The stipulation of facts and the supplemental stipulation of
facts, together with the attached exhibits, are incorporated
2
At trial respondent alleged that petitioner had double-
counted car insurance expenses on Schedule C by including them in
both car and truck expenses and insurance expenses. This issue
was not raised in the pleadings. Rule 41(b)(1) provides that in
appropriate circumstances, an issue that was not expressly
pleaded but was tried by express or implied consent of
the parties may be treated in all respects as if raised in the
pleadings. LeFever v. Commissioner, 103 T.C. 525, 538-539
(1994), affd. 100 F.3d 778 (10th Cir. 1996). This Court, in
deciding whether to apply the principle of implied consent, has
considered whether the consent results in unfair surprise or
prejudice to the consenting party and prevents that party from
presenting evidence that might have been introduced if the issue
had been timely raised. See WB Acquisition, Inc. & Subs. v.
Commissioner, T.C. Memo. 2011-36; Krist v. Commissioner, T.C.
Memo. 2001-140; McGee v. Commissioner, T.C. Memo. 2000-308.

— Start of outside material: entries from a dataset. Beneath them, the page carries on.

Computed values

## tungsten telluride, sheet, two layers, parallel, Te over Te
rev-vdW-DF2 results
ionization potential: 4.9 eV

## ZrAsBr, sheet
r²SCAN results
remark: doubtful
ionization potential: 5.5 eV

## germanium carbide, sheet
LDA results
ionization potential: 4.8 eV

## bismuth(III) telluride, sheet, two layers, turned 180°, Te over Te
r2SCAN+D3(BJ) results
ionization potential: 5.3 eV

## indium monoselenide, sheet, two layers, turned 180°, Se over a hollow
rev-vdW-DF2 results
ionization potential: 5.8 eV

## Bi2SSe2, sheet, two layers, parallel, Se over Bi
HSE06+D3(BJ) results
ionization potential: 6.0 eV

## molybdenum ditelluride, sheet, two layers, turned 180°, Te over Mo
HSE06 results
ionization potential: 5.2 eV

## molybdenum disulphide, sheet, two layers, turned 180°, S over S
optB86b-vdW results
ionization potential: 5.8 eV

## GeBi2Te4, sheet, two layers, parallel, Te over Bi
LDA results
ionization potential: 5.2 eV

## CdCl2, sheet, two layers, turned 180°, Cl over a deeper Cl
PBE+D3 results
ionization potential: 8.0 eV

## Ge2SbScSe5, sheet
r²SCAN results
remark: doubtful
ionization potential: 5.0 eV

## ordered In0.5Ga0.5S, sheet, two layers, turned 180°, S over S
HSE06+D3(BJ) results
remark: doubtful
ionization potential: 6.3 eV

## Cd2AsBr, sheet, two layers, turned 180°, Cd over Cd
HSE06 results
remark: doubtful
ionization potential: 4.8 eV

## PbCl2, sheet
PBEsol results
ionization potential: 7.4 eV

## MoSSe, sheet, two layers, parallel, Se over S
PBE+D3(BJ) results
remark: doubtful
ionization potential: 6.0 eV

## WSSe, sheet, two layers, parallel, S over Se
LDA results
remark: doubtful
ionization potential: 4.7 eV

## ZrSSe, sheet, two layers, parallel, S over Se
LDA results
remark: doubtful
ionization potential: 6.0 eV

## gallium(II) selenide, sheet, two layers, turned 180°, Se over a hollow
PBE+D3(BJ) results
ionization potential: 5.5 eV

## PbHgTe2, sheet, two layers, parallel, Te over Te
HSE06 results
remark: doubtful: the k-mesh, or the interpolation on it, may be too coarse
ionization potential: 5.3 eV

## ZrNBr, sheet, two layers, turned 180°, Br over N
r2SCAN+rVV10 results
ionization potential: 6.5 eV

## Sb2SeTe2, sheet, two layers, parallel, Te over Te
LDA results
remark: doubtful
ionization potential: 5.3 eV

## platinum diselenide, sheet, two layers, parallel, Se over a deeper Se
HSE06@PBE results
ionization potential: 5.0 eV

## ordered GaSe0.5S0.5, sheet, two layers, parallel, S over Ga
PBEsol+D3 results
remark: doubtful
ionization potential: 5.4 eV

## InS, sheet
LDA results
ionization potential: 6.6 eV

## PtO2, sheet, two layers, parallel, O over O
HSE06@PBE results
ionization potential: 8.1 eV

## Sb2SSeTe, sheet, two layers, turned 180°, Te over Sb
PBE+D3 results
remark: doubtful
ionization potential: 5.8 eV

## Bi2SeTe2, sheet, two layers, parallel, Te over Bi
LDA results
ionization potential: 5.3 eV

## tungsten disulphide, sheet, two layers, parallel, S over S
PBEsol0 results
ionization potential: 6.3 eV

## lead(II) selenide, sheet
rVV10 results
remark: doubtful
ionization potential: 6.4 eV

## SnSSe, sheet, two layers, parallel, S over Se
r2SCAN+D3(BJ) results
remark: doubtful
ionization potential: 6.0 eV

## BiSbSe2Te, sheet
PBEsol+D3(BJ) results
ionization potential: 5.5 eV

## WSeTe, sheet
rSCAN results
remark: doubtful
ionization potential: 5.5 eV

Petitioner testified that he did not know whether the
insurance expense claimed for his accounting business was for car
insurance or another form of insurance and that he needed time to
investigate. Because respondent raised this issue for the first
time at trial, we find that petitioner would be unfairly
prejudiced if we were to consider this issue without petitioner’s
having the opportunity to conduct an investigation of his 2007
insurance records. Accordingly, we do not find implied consent
pursuant to Rule 41(b)(1), and the Court will not consider
whether petitioner double-counted car insurance expenses.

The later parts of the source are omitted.